Using our Momentum(tm) methodology (technical and economic analysis) we narrow the field down to two alternative HA offerings. These two solutions are based on introducing a HA management layer through either database clustering or disk array replication.

1) Database clustering "DB v1" Oracle RAC allows databases to be run on the server farm for failover and efficiency purposes. When one server instance fails, the other transparently takes over. For storage redundancy, ASM is used to manage data replication between the storage units. HA is achieved through RAC managing redundancy at all levels. (Note: This design assumes geographical proximity of the redundant nodes due to synchronisation issues).

2) Disk array replication "Disk array" OracleDB is still used, but in this scenario the database is unaware that the underlying architecture provides for business continuity. Instead, intelligent disk arrays transparently perform data replication to the remote location. High Availability is invisible to the upper layers of the software stack (Note: also here, there is a limit on physical distance between sites connected, due to latency and bandwidth characteristics) 

3) And the third solution? "DB v2" Based on exactly the same architecture defined for "DB v1"  and knowing that some associated licensing restrictions would not affect the customer’s operations, we can recalculate the costs using a different licensing model (in this case restrictions were limiting the number of system users).

In short, the finance director will see three solutions to choose from, while the IT architect will only see two.

More on licenses

Oracle currently has a sophisticated licensing scheme and working out the optimum involves exercising the patience of our Oracle sales team. Beyond the alternative licensing models, the usual headache is to calculate the license migration from legacy architecture paradigms. Most vendors defend their business interest so that if you haven’t purchased support in the past, they will make you purchase it backwards, otherwise migration won’t be possible. Such aggressive loyalty schemes can annoy and put customers off who have little choice and so negotiations follow. This is where consultants are used to find an agreeable compromise between both parties.

Pricing

To forecast total project direct capital expenditure, we break it down into the four major CapEx: (1) software licenses (2) hardware (3) services (4) year 1 support package which is normally paid up front.

HA_Cost_Pricing

The original “DB v1” option was priced at $611K. After the license tuning exercise, the total for “DB v2" option came in at $518K - a saving of 93K.

For this type of project, the major cost considerations are hardware and software, while services and support are marginal. For "DB v1", cost breakdown is: 36% hardware, 40% software, 13% services, 11% support.

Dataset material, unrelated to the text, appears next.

DFT results

interstitial nitrogen just below the tantalum (110) surface (most stable subsurface site at depths of 2.15 to 4.3 Å, 1.6 N per nm²) was studied in RPBE on rescaled rev-vdW-DF2 geometries (remark: the same calculation in rev-vdW-DF2 missed its lab check on pure metals), where its energy of absorption per N atom from NH3 gas with release of 3/2 H2 gas (negative if exothermic) equals -1.31 eV and its energy with respect to surface-adsorbed N equals 0.42 eV. Within rev-vdW-DF2//r2SCAN+rVV10, the reaction O(surface) + F2(g) → 2 F(surface) + 1/2 O2(g) on (101) surface of α-cristobalite SiO2 at an initial F coverage of 4.9 nm⁻², after substitution of 2 F for each of 2.5 O atoms per nm² (cell area 1.63 nm²) (remark: not checked against measurements) is found to have an average ΔE of reaction over the coverage range from zero to the present coverage of -3.78 eV. Within harmonic transition-state theory on r2SCAN+rVV10//rev-vdW-DF2, the reaction NH3* + Cl* → NH2* + HCl* on Ni/Si-terminated NiSi(111) (remark: the same calculation in rev-vdW-DF2 missed its lab check on barriers) is found to have a log10 of the forward reaction rate per site in s⁻¹ at unit coverages and 200 °C of -1.6, a log10 of the forward reaction rate per site in s⁻¹ at unit coverages and 300 °C of 1.2, a log10 of the forward reaction rate per site in s⁻¹ at unit coverages and 400 °C of 3.2 and a log10 of the reverse rate constant in s⁻¹ at 300 °C, per site at unit coverages of 12.3. O interstitial in an amorphous In-Zn mixed oxide (In:Zn = 5:1 by moles of metal) (charge -2, as an oxide ion, with O bonded to In at 2.13 Å, In at 2.14 Å, In at 2.16 Å, In at 2.19 Å) was studied in DFT-r2SCAN (remark: a learned potential made the glass), where its ω_max of the defect (harmonic, host fixed) equals 562 cm⁻¹ and its Bader charge of that O equals -1.32 e. Within DFT-r2SCAN, a Mn interstitial (Mn_i) in zincblende Si0.5Ge0.5 [F-43m] (atomically ordered alloy, net magnetization 4 μB/cell (q = +1), 3 μB/cell (q = 0)) (remark: the spin is unsure; this method missed its lab check) is found to have a donor level (0/+) above Ev of 0.50 eV and a donor level (0/+) below Ec of 0.27 eV. Within optB88-vdW//rev-vdW-DF2, the reaction CH2* → CH* + H* on Si-terminated TaSi2(10-12) (remark: not checked against measurements; the surface itself rearranges) is found to have a ΔE_rxn (species adsorbed separately) of -0.14 eV. Within r2SCAN-D4//ωB97X-D3(BJ), the gas-phase ion-pair formation e⁻ + GeF4(NMe3) → GeF3(NMe3)⁺ + F⁻ + e⁻ (remark: not checked against measurements) is found to have a thermodynamic threshold energy at 0 K of 8.34 eV. Within optB88-vdW//rev-vdW-DF2, the splitting of CHCHCHCCH* into CHCHCH* and CHC* on the NiSi2(111) surface with silicon as the outermost layer (remark: not checked against measurements) is found to have a ΔE_rxn (species adsorbed separately) of 0.71 eV. Within r2SCAN+rVV10, perovskite-type SrSnO3 ((001) layer biaxially strained by -3%, I4/mcm space group) (remark: not checked against measurements) is found to have a computed Eg of 2.99 eV. Within rev-vdW-DF2, atomic Al adlayer on Cu(111) (A = 0.9 nm²) (remark: not checked against measurements; lies above a mixture of thinner and denser layers in rev-vdW-DF2) is found to have a mean energy of formation per adsorbate from Al(s) at 4.4 per nm² of -0.08 eV, a mean energy of formation per adsorbate from Al(s) at 6.7 per nm² of -0.22 eV, a mean energy of formation per adsorbate from Al(s) at 8.9 per nm² of -0.25 eV and a mean energy of formation per adsorbate from Al(s) at 11.1 per nm² of -0.34 eV. Within rev-vdW-DF2//r2SCAN+rVV10, adsorbed NH3 on a bare α-Al2O3 (1-102) surface (molecular adsorption, coverage 0.82 nm⁻²) is found to have a ΔE_ads (negative means binding) of -1.63 eV. Within harmonic transition-state theory on RPBE//rev-vdW-DF2, loss of one F atom from adsorbed SiH3F to the surface, forming SiH3* and F*, on Si-terminated NbSi2(10-12) is found to have a log10 of the forward rate constant in s⁻¹ at 200 °C of 6.3, a log10 of the forward rate constant in s⁻¹ at 300 °C of 7.4, a log10 of the forward rate constant in s⁻¹ at 400 °C of 8.2, a log10 of the reverse rate constant in s⁻¹ at 300 °C, per site at unit coverages of 6.9 and a log10 of the reactive sticking probability at 300 °C of -6.6. Within ωB97M-V//ωB97X-D3(BJ), the gas-phase dissociation Ni(CO)3(PMe3)⁺ → Ni(CO)2(PMe3) + CO⁺ (remark: not checked against measurements; the double hybrid and the other functionals disagree) is found to have a dissociation energy D_0 of 8.51 eV. Within DFT-r2SCAN, amorphous indium gallium zinc oxide (In:Ga:Zn = 3:2:1 in atomic ratio) with interstitial chlorine (charge -1, as a chloride ion, with Cl bonded to Zn at 2.29 Å, Ga at 2.57 Å) (remark: a learned potential made the glass) is found to have an ω_max of the defect (harmonic, host fixed) of 276 cm⁻¹ and a Bader charge of that Cl of -0.66 e. a W(110)/a-SiO2/W(110) stack with 1.8 × 10¹⁴ cm⁻² of additional O (interface index 1) was studied in DFT-r2SCAN (remark: one small model of the interface), where its interfacial W–O bond density between electrode and oxide equals 16.7 per nm², its average W-O bond length at the electrode/oxide interface, from electrode to oxide equals 2.20 Å, its interfacial W–Si bond density between electrode and oxide equals 3.5 per nm² and its average W-Si bond length at the electrode/oxide interface, from electrode to oxide equals 2.57 Å. gaseous GeF(OH) (name: fluoro(hydroxo)germanium) was studied in r2SCAN-D4//ωB97X-D3(BJ) (remark: not checked against measurements), where its vertical ionization potential equals 10.94 eV, its IP_ad equals 10.40 eV, its E(neutral) − E(anion) with both at the neutral equilibrium geometry equals 0.30 eV, its electron affinity (adiabatic) equals 0.50 eV and its VDE (anion) equals 0.66 eV.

So, if the hardware only solution removes additional investment in software, can we see significant savings? No. Surprisingly "Disk array" comes in at $561K. Enterprise-grade storage arrays with replication features are not cheap.

Still open to interpretation

The cost of achieving business continuity using software is slightly less, although still comparable, to the hardware-only solution. So hardware or software?

Frustrated strategist: Hardware is not the only answer

This is just another example of how wrong it is to “kill the problem with hardware”. How often do we see people instinctively decide to purchase extra hardware to overcome scalability challenges? To me, this knee-jerk reaction is based on short-termism thinking and is extremely frustrating. Just look. Here, the distributed middleware provides you with the same results, but slightly cheaper. This cost saving will grow dramatically the more you scale out. Why?

Simple - software vendors have greater freedom for volume discounts than the hardware vendors. Once you’ve purchased one license, the vendor’s cost of granting another for free is zero. It’s worth remembering that the larger your installation, the greater the cost gap between hardware-centered and software-centered solutions becomes. For scalability there is no choice, software-centered solutions win every time.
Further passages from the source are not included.